Investigate the shock sensitivity and critical diameter of "pristine" AP
crystals, and then heat treat them to produce the strange porous
crystals we are talking about. What do you think? I still have a good
relationship with my previous employer, perhaps we could come up with a
plan, I can contact them and we could do some research into the matter.
Sounds good to me, please let me know if I can help. Can do math :).
I can't do this myself, for legal (and practical) reasons, here in the UK
- if I could, I would.
btw, if there's a published paper, I wouldn't mind 4th author - I need to
up my publication status by mid-2017 if possible. Not something I usually
care a jot about, but it has become a little more relevant recently.
-- Peter Fairbrother
On 23 July 2015 at 13:55, Peter Fairbrother <zenadsl6186@xxxxxxxxx
<mailto:zenadsl6186@xxxxxxxxx>> wrote:
On 23/07/15 11:39, James Padfield wrote:
Peter: I helped with a student project a couple of years ago at
the
university I was working at. She was examining baking AP (I
don't
recall the initial particle size) at fairly high temperatures
(200,
maybe 220 degC) to alter the particle porosity. As you say,
some mass
is lost, 30% sounds about right, and the resulting particles are
no
longer regular crystals, but porous. She took some nice Scanning
Electron Microscope photos of the particles. She then
formulated them
(IIRC) with PVC/DOA binder system (easier than mucking about
with a
curable HTPB/IPDI system). Don't recall how far she progressed
with the
project, I don't believe it got as far as measuring burnrates...
James: What I'd really like to know is how the detonatability
changes. The product has submicron particles, which would be easy to
detonate if they were normal crystals - but they aren't, and I don't
know what happens.
IMO this could be very significant, for AP in fires ..

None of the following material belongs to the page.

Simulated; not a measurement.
{"formula": "Y2Al2GeSi", "space_group": "Amm2", "property": "relaxed structure and formation energy", "method": {"name": "r²SCAN", "program": "dft", "known_error": "On alloys and other crystals with few anions or none in our tests, it missed measured formation enthalpies by 0.05 eV per atom and volumes by 1.5% on average. Its competing phases and elements may have used one too. Put on one zero, their energies agreed within 0.13 meV per atom in nine of ten, but about one magnetic run in fifty ended in another state."}, "notes": ["A learned potential took the relaxation's first steps, and DFT finished it. No distortion of lower symmetry was looked for, except any that an order of spins or orbitals brings, so the crystal may be unstable against one.", "The hull is built from a list of measured and predicted phases of these elements, in the same method. Most of those were relaxed by a learned potential and then loosely by DFT, which in a few left the potential's cell as it was.", "In our tests the cohesive energies of 22 transition metals missed by 0.4 eV per atom on average, and a compound carries its elements' errors in proportion.", "The states at the Fermi level are averaged over about 0.1 eV.", "A label such as Y1 counts that element's sites, in the structure's order.", "The formation energy is relative to hcp Y (ferromagnetic in r²SCAN, unlike the real metal; the moments lower that metal by about 40 meV per Y atom), fcc Al, diamond Ge and diamond Si.", "Our list of phases has no other structure of this formula, so none was compared."], "values": {"formation_energy_eV_per_atom": -0.696, "energy_above_hull_meV_per_atom": 0, "cohesive_energy_eV_per_atom": 4.69, "band_gap_eV": 0.0, "states_at_fermi_level_per_eV_per_atom": 0.27, "unenhanced_sommerfeld_coefficient_mJ_per_K2_per_mol_of_atoms": 0.64, "density_g_per_cm3": 4.62, "volume_Å3_per_atom": 19.93, "magnetic_order": "none", "dimensions_of_bonding": 3, "is_polar": true, "nearest_neighbours_Å": {"Al–Si": 2.66, "Al–Ge": 2.71, "Y–Si": 2.93, "Y–Ge": 2.94}, "neighbours": {"Y1": "3 Ge (2 at 2.94 and 1 at 3.06 Å), 2 Si at 3.01 Å, 4 Al at 3.16 Å and 4 Y at 3.70 Å [2 more Al at 3.55 Å]", "Y2": "3 Si (2 at 2.93 and 1 at 3.06 Å), 2 Ge at 3.02 Å, 6 Al (4 at 3.18 and 2 at 3.47 Å) and 4 Y at 3.70 Å", "Al": "2 Si at 2.66 Å, 2 Ge at 2.71 Å, 2 Al at 2.82 and 2.91 Å and 6 Y at 3.16 to 3.55 Å", "Ge": "4 Al at 2.71 Å and 5 Y (2 at 2.94, 2 at 3.02 and 1 at 3.06 Å)", "Si": "4 Al at 2.66 Å and 5 Y (2 at 2.93, 2 at 3.01 and 1 at 3.06 Å)"}, "shortest_distances_of_other_pairs_Å": {"Ge–Si": 3.57}, "lowest_mixture_of_other_formulas": [{"formula": "YAlGe", "space_group": "Cmcm", "share_of_atoms": 0.5, "formation_energy_eV_per_atom": -0.724, "structure_is_from": "the Materials Project"}, {"formula": "YAlSi", "space_group": "Cmcm", "share_of_atoms": 0.5, "formation_energy_eV_per_atom": -0.667, "structure_is_from": "the Materials Project"}], "energy_above_that_mixture_meV_per_atom": 0}, "structure": {"cell": {"a": 5.732, "b": 4.012, "c": 10.401}, "sites": [["Y", "2a", 0, 0, 0], ["Y", "2b", 0.5, 0, 0.3841], ["Al", "4c", 0.2536, 0, 0.6888], ["Ge", "2a", 0, 0, 0.2939], ["Si", "2b", 0.5, 0, 0.0899]], "relaxed_in": "r²SCAN", "before_relaxation": {"source": "a calculated one from the Open Quantum Materials Database", "space_group": "Amm2", "cell": {"a": 5.754, "b": 4.032, "c": 10.375}, "sites": [["Y", "2a", 0, 0, 0], ["Y", "2b", 0.5, 0, 0.3872], ["Al", "4c", 0.2542, 0, 0.6899], ["Ge", "2a", 0, 0, 0.294], ["Si", "2b", 0.5, 0, 0.092]]}}, "notes_on_the_results": {"notes": ["No lower state came from starting with parallel spins.", "Its electrons could fill whole bands, but these overlap the next by at least 1.69 eV."]}, "run_times": {"relaxation_and_ground_state": ["The learned potential PET-MAD, first guess at the structure, which DFT may not use (6 atoms): 9 s on 4 vCPUs (Intel Xeon).", "r²SCAN single point, 5 runs (6 atoms): from 8 s (80 k-points, spin-polarised) to 21 s (768 k-points) on 4 vCPUs (AMD EPYC), summing to 67 s.", "r²SCAN relaxation (6 atoms, 320 k-points, 5 steps): 22 s on 4 vCPUs (AMD EPYC).", "r²SCAN single point with band energies (6 atoms, 384 k-points, bands at 330 k-points): 12 s on 16 vCPUs (AMD EPYC).", "Together these used 9.7 vCPU-minutes."]}}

John: Thinking again about AP flowing. while it does not melt in
bulk, it may flow as a bulk powder in some circumstances. If it is
for instance on top of and reacting with tarmac or polythene, the
reaction will produce lots of gas, at a prodigious rate.
This effusion of gas may be fast enough to fluidise any overlying AP
powder, which would then flow almost like a liquid.
-- Peter Fairbrother